Write out the whole listing exactly as it stands.

Material for this task:
..............................
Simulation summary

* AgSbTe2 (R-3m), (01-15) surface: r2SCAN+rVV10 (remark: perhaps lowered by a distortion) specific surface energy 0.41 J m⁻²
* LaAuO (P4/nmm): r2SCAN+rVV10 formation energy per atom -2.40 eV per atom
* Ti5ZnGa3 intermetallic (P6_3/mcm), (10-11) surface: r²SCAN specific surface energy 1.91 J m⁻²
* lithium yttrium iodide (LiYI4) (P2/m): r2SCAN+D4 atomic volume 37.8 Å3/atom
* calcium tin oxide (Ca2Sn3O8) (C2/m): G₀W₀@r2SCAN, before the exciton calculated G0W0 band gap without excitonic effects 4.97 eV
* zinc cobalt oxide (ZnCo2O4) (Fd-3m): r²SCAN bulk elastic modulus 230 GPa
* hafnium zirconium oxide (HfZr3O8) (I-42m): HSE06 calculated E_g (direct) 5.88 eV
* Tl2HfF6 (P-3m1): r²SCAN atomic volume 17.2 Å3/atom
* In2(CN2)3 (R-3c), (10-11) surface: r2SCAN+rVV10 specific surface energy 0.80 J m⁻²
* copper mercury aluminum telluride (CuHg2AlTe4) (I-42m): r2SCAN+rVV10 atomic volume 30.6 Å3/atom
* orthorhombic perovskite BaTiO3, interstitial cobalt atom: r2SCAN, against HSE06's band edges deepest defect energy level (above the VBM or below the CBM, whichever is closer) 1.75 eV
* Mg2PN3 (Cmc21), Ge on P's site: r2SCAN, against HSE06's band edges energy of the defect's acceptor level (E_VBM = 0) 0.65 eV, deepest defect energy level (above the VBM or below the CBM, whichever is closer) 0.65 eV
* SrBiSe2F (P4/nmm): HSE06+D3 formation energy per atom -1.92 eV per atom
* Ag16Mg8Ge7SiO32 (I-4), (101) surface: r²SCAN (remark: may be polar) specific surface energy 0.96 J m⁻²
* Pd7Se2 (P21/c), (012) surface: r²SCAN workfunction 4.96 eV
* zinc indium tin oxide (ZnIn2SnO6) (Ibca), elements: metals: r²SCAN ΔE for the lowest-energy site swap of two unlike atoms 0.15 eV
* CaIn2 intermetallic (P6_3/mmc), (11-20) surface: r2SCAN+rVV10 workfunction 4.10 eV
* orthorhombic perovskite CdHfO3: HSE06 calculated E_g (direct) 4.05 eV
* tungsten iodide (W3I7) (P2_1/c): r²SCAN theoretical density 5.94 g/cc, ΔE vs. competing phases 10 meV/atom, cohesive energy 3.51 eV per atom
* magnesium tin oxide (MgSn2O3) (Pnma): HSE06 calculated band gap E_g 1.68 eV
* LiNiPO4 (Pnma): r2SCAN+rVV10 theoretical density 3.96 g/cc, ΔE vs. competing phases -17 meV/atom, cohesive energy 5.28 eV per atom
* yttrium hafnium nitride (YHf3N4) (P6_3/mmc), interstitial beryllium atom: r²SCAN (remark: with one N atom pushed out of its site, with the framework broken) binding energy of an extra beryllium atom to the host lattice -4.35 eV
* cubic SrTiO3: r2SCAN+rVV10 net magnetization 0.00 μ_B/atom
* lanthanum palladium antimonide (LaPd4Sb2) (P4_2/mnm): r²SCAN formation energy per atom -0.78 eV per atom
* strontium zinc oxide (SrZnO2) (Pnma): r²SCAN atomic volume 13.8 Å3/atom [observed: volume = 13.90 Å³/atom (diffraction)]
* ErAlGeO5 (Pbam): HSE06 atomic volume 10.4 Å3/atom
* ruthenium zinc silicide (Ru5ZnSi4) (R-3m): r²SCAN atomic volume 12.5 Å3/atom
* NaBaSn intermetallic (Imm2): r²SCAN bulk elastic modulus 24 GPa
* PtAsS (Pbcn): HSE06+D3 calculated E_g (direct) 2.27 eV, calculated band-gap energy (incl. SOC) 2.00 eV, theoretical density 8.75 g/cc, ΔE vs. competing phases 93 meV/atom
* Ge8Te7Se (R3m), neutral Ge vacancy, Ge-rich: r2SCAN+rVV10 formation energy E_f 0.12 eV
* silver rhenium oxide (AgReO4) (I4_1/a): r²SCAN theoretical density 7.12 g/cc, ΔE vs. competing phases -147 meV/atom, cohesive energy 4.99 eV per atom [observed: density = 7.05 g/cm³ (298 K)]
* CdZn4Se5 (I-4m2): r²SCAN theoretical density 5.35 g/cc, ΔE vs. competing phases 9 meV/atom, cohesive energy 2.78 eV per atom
..............................
Response:
Simulation summary

* AgSbTe2 (R-3m), (01-15) surface: r2SCAN+rVV10 (remark: perhaps lowered by a distortion) specific surface energy 0.41 J m⁻²
* LaAuO (P4/nmm): r2SCAN+rVV10 formation energy per atom -2.40 eV per atom
* Ti5ZnGa3 intermetallic (P6_3/mcm), (10-11) surface: r²SCAN specific surface energy 1.91 J m⁻²
* lithium yttrium iodide (LiYI4) (P2/m): r2SCAN+D4 atomic volume 37.8 Å3/atom
* calcium tin oxide (Ca2Sn3O8) (C2/m): G₀W₀@r2SCAN, before the exciton calculated G0W0 band gap without excitonic effects 4.97 eV
* zinc cobalt oxide (ZnCo2O4) (Fd-3m): r²SCAN bulk elastic modulus 230 GPa
* hafnium zirconium oxide (HfZr3O8) (I-42m): HSE06 calculated E_g (direct) 5.88 eV
* Tl2HfF6 (P-3m1): r²SCAN atomic volume 17.2 Å3/atom
* In2(CN2)3 (R-3c), (10-11) surface: r2SCAN+rVV10 specific surface energy 0.80 J m⁻²
* copper mercury aluminum telluride (CuHg2AlTe4) (I-42m): r2SCAN+rVV10 atomic volume 30.6 Å3/atom
* orthorhombic perovskite BaTiO3, interstitial cobalt atom: r2SCAN, against HSE06's band edges deepest defect energy level (above the VBM or below the CBM, whichever is closer) 1.75 eV
* Mg2PN3 (Cmc21), Ge on P's site: r2SCAN, against HSE06's band edges energy of the defect's acceptor level (E_VBM = 0) 0.65 eV, deepest defect energy level (above the VBM or below the CBM, whichever is closer) 0.65 eV
* SrBiSe2F (P4/nmm): HSE06+D3 formation energy per atom -1.92 eV per atom
* Ag16Mg8Ge7SiO32 (I-4), (101) surface: r²SCAN (remark: may be polar) specific surface energy 0.96 J m⁻²
* Pd7Se2 (P21/c), (012) surface: r²SCAN workfunction 4.96 eV
* zinc indium tin oxide (ZnIn2SnO6) (Ibca), elements: metals: r²SCAN ΔE for the lowest-energy site swap of two unlike atoms 0.15 eV
* CaIn2 intermetallic (P6_3/mmc), (11-20) surface: r2SCAN+rVV10 workfunction 4.10 eV
* orthorhombic perovskite CdHfO3: HSE06 calculated E_g (direct) 4.05 eV
* tungsten iodide (W3I7) (P2_1/c): r²SCAN theoretical density 5.94 g/cc, ΔE vs. competing phases 10 meV/atom, cohesive energy 3.51 eV per atom
* magnesium tin oxide (MgSn2O3) (Pnma): HSE06 calculated band gap E_g 1.68 eV
* LiNiPO4 (Pnma): r2SCAN+rVV10 theoretical density 3.96 g/cc, ΔE vs. competing phases -17 meV/atom, cohesive energy 5.28 eV per atom
* yttrium hafnium nitride (YHf3N4) (P6_3/mmc), interstitial beryllium atom: r²SCAN (remark: with one N atom pushed out of its site, with the framework broken) binding energy of an extra beryllium atom to the host lattice -4.35 eV
* cubic SrTiO3: r2SCAN+rVV10 net magnetization 0.00 μ_B/atom
* lanthanum palladium antimonide (LaPd4Sb2) (P4_2/mnm): r²SCAN formation energy per atom -0.78 eV per atom
* strontium zinc oxide (SrZnO2) (Pnma): r²SCAN atomic volume 13.8 Å3/atom [observed: volume = 13.90 Å³/atom (diffraction)]
* ErAlGeO5 (Pbam): HSE06 atomic volume 10.4 Å3/atom
* ruthenium zinc silicide (Ru5ZnSi4) (R-3m): r²SCAN atomic volume 12.5 Å3/atom
* NaBaSn intermetallic (Imm2): r²SCAN bulk elastic modulus 24 GPa
* PtAsS (Pbcn): HSE06+D3 calculated E_g (direct) 2.27 eV, calculated band-gap energy (incl. SOC) 2.00 eV, theoretical density 8.75 g/cc, ΔE vs. competing phases 93 meV/atom
* Ge8Te7Se (R3m), neutral Ge vacancy, Ge-rich: r2SCAN+rVV10 formation energy E_f 0.12 eV
* silver rhenium oxide (AgReO4) (I4_1/a): r²SCAN theoretical density 7.12 g/cc, ΔE vs. competing phases -147 meV/atom, cohesive energy 4.99 eV per atom [observed: density = 7.05 g/cm³ (298 K)]
* CdZn4Se5 (I-4m2): r²SCAN theoretical density 5.35 g/cc, ΔE vs. competing phases 9 meV/atom, cohesive energy 2.78 eV per atom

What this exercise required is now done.